Trump really, really wants that. Because he really, really needs to put someone like the Clinton-hating, FBI-skeptic, unitary executive-loving, Brett Kavanaugh friend Noel Francisco in charge. Then the Russia investigation can wind down gradually, whittled away to nothing, or otherwise silenced. Trump not only wants Rosenstein out—he wants to make Rosenstein part of his Deep State/Drain the Swamp/They’re all out to get me narrative. He wants it immediately. Because this thing is slipping away from him by the hour, and he knows it.

The last month has seen the conviction of Trump campaign chair Paul Manafort, the guilty plea from Trump personal attorney Michael Cohen, the news that Trump Organization CFO Allen Weisselberg was testifying under immunity from federal prosecutors, word that Cohen was looking to cooperate, and then the blasting surprise that Manafort had agreed to cooperate with the special counsel. Finally, there was an extra dash of news that Cohen was in the midst of spilling to the special counsel, in advance of any cooperation agreement.

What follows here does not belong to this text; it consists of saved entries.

Computed values

wurtzite-derived ZnSiN2 | r2SCAN | static relative permittivity 9.3
cubic MgHfIrAl (space group F-43m, cubic) | HSE06 | lowest optical-branch frequency at the BZ center (negative for an imaginary mode) 118.1 cm^-1
monoclinic Hf2H4SeS3 (space group Cm, monoclinic) | HSE06+D3(BJ) | atomic volume 18.7 Å^3/atom
TiMoReS6 (space group Cm), at 3 GPa | HSE06+D3(BJ) | computed band gap Eg 0.00 eV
Calculated properties

At the DFT-r2SCAN level, InPd5Se (space group P4/mmm) shows a N(EF) of 0.46 per eV per atom.
At the DFT-r2SCAN level, Zn9Mn4 (space group I-43m) shows a shortest Mn–Zn bond length of 2.59 Å and a shortest Zn–Zn bond length of 2.60 Å.
At the r2SCAN+SOC level, PtO2N2 (space group R-3m) shows a r²SCAN bandgap including SOC of 2.04 eV.
According to DFT-r2SCAN, Pd2CuAu6 (space group C2/m) has a number of electrons in occupied 4d states per Pd atom of 9.4, a palladium 4d band centre (filled states only, Fermi level at zero) of -2.16 eV, a number of electrons in occupied 3d states per Cu atom of 9.8, a copper 3d band centre (filled states only, Fermi level at zero) of -2.26 eV, a number of electrons in occupied 5d states per Au atom of 9.7 and a gold 5d band centre (filled states only, Fermi level at zero) of -4.29 eV.
At the DFT-r2SCAN level, Ga5PtLa (space group P4/mmm) shows a DOS at the Fermi level (SOC included) of 0.40 per eV per atom.
According to r2SCAN+U, Fe3ZnSr4O12 (space group Im-3m) (remark: metallic, and in good metals electrons carry most of the heat) has a bulk/shear modulus ratio of 1.70, a longitudinal acoustic velocity of 6.79 km s⁻¹, a shear-wave speed cs of 3.90 km s⁻¹, a Debye sound velocity vD of 4.33 km s⁻¹, a characteristic Debye temperature Θ of 572 K and a glass limit of κ_lat of 1.6 W/m·K.
At the r2SCAN+U level, PuMgCa2O6 (space group P2_1/c) shows a ⟨q_Bader⟩(Ca) of 1.60 e, a ⟨q_Bader⟩(Mg) of 1.76 e, a ⟨q_Bader⟩(Pu) of 2.62 e and a ⟨q_Bader⟩(O) of -1.26 e.
According to r2SCAN+rVV10, LaSr5Se6 (space group C2/m) has a plasma energy ħω_p of 2.53 eV, an rms electron group velocity at EF of 5.62 ×10⁵ m/s, a λ × ρ0 of 43.8 ×10⁻¹⁶ Ω m², a lowest free-carrier plasma energy of 2.43 eV, a plasma frequency along the direction where it is highest of 2.68 eV and a figure of merit ρλ along the optimal transport axis of 39.4 ×10⁻¹⁶ Ω m².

DFT results

Compound	Case	Functional	Smallest bonded Ru–Ru distance [Å]	Longest Ru–Ru bond [Å]	Ruthenium–nitrogen bond distance to the adsorbate [Å]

Cohen, Manafort, and Weisselberg’s testimony threatens Trump at his very core. It threatens to reveal the layers of Russia-connected money laundering, tax evasion, and decades of conspiracy that turned Trump from a bankrupt also-ran into an oligarch-powered “success.” It’s a threat to not just Trump’s office, but to his money, his company, his image, and to everything he owns. 

A series of “deep reports” by the Financial Times in 2016 showed how Trump, bankrupted by his epic failure in Atlantic City, unable to secure more loans to support his lavish lifestyle, and hovering on the brink of being booted from his own “tower,” made critical connections that pulled him back into the sun. With the help of intermediaries like Felix Sater and Sergei Millian, Trump turned his organization from a bankrupt real estate firm that was unable to fund the building of a pup tent, into a powerhouse money-laundering firm that saw hundreds of millions pouring in from Russia and former Soviet territory.

That transition was directly connected with one of the people talking to Robert Mueller right now.
Mr Millian claimed Mr Trump then introduced him to Michael Cohen, the Trump Organisation’s chief legal counsel, who granted him rights to market Trump Organisation properties in Russia and the former Soviet Union. “You could say I was their exclusive broker,” he told Ria. “Then, in 2007-2008, dozens of Russians bought apartments in Trump properties in the US.” He later told ABC television that the Trump Organisation had received “hundreds of millions of dollars” through deals with Russian businessmen.
Trump’s “genius” for selling New York and Florida real estate at ridiculous markups actually disguises systematic money-laundering in which the lax regulations around real estate allowed him to bring in illegal funds from Russia filtered through LLCs and banks in Cyprus. While Trump’s personal wealth is in doubt, there seems little doubt that the money involved in these transactions was eventually in the billions.

The details of this money-laundering operation were explicitly spelled out in Mueller’s indictment and conviction of long-time Trump associate and campaign chair Paul Manafort. The eventual agreement reached with Manafort isn’t just shocking in his level of agreed-on cooperation, and the detailed way in which Mueller has limited Trump’s ability to pardon Manafort’s crimes, but in the explicitness with which it describes how Manafort’s money-laundering for Oleg Deripaska worked. By most accounts, replacing Manafort’s name with Trump’s and Deripaska’s with any number of Russian billionaires could describe the majority of Trump’s income, at least over the critical period of his recovery from bankruptcy.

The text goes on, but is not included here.